Problems and tasks:
(a) According to the column on John Kerry and Mr. Bush, what does Mr. Kerry's new approach name as the great issue of our time?
(b) Does each of these statements agree with the column on John Kerry and Mr. Bush? Reply yes or no for each and quote the deciding words. (i) Mr. Bush is more naturally articulate than Mr. Kerry. (ii) Mr. Bush speaks in bursts. (iii) Mr. Kerry seems unable to explain the philosophy and logic behind his position.

Page extract:
————

This seems to me pretty smart as a way to go, and clear.

John Kerry, meanwhile, emerged with a new approach: future terrorism on U.S. soil is the great issue of our time, and Mr. Bush has not done enough to make America safer. It is smart of Mr. Kerry to get to Mr. Bush’s right on this, and it will make the administration sharper. Mr. Kerry’s is also an unanswerable challenge: There will of course be terror events down the road, and deadly ones, and it will always turn out that the government could have done more, for it always could have.

Mr. Kerry is also applying a kind of argumentative prophylactic: If al Qaeda hits before the election, he warned you. He is planting seeds so that your first thought, on the day of an event, is not I will support my president in this time of crisis but Bush didn’t keep us safe, fire him!

But Mr. Kerry continues to have a major internal structural problem. It is that he can always tell you his position, or his latest position, but he can somehow never quite explain to you the thinking behind it. He continues to seem unable to explain the philosophy and logic. It leaves one assuming his problem is that his thinking relies on an old and cliché-riddled leftism that is not so much thought through as declared and imposed.

It is a paradox. Mr. Kerry is more naturally articulate than Mr. Bush. He is facile with words and speaks in structured sentences and paragraphs. Mr. Bush, on the other hand, speaks in bursts, in little gusts of words. And yet Mr. Bush manages to communicate why he is thinking what he is thinking, what logic is guiding him, what philosophy is guiding him. When he speaks of the practical and moral benefits of faith-based approach to federal spending, you understand why he stands where he stands. He explains it. His words are plain but serviceable. They do the job.

Mr. Kerry doesn’t give you the feeling of comfort you get when you understand someone. He’s going to have to become a candidate who can explain why he stands where he stands if he wants to go beyond the impression he currently gives, which is that he’s a haircut with a person attached.

————

Information provided:
Simulation summary

thermal ALD cycle IrF6/purge/HI/purge/H2/purge for Ir growth on Ir(111), doses: 10 Pa for 2 s then 100 Pa for 10 s then 100 Pa for 10 s, with 5 s purges
functional: a mean-field microkinetic model on optB88-vdW//rev-vdW-DF2 (worse than guessing on published processes)
remark: this model missed its lab check; no growth of Ir; that may be false, as this functional puts deposition too far uphill
net Ir growth per cycle (100 °C): 0.00 atoms/nm²
net Ir growth per cycle (200 °C): 0.00 atoms/nm²
net Ir growth per cycle (300 °C): 0.00 atoms/nm²
net Ir growth per cycle (400 °C): 0.029 atoms/nm²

————

Exercise solutions:
(a) Future terrorism on U.S. soil.

(b)
(i) No: "Mr. Kerry is more naturally articulate than Mr. Bush."
(ii) Yes: "Mr. Bush, on the other hand, speaks in bursts, in little gusts of words."
(iii) Yes: "He continues to seem unable to explain the philosophy and logic."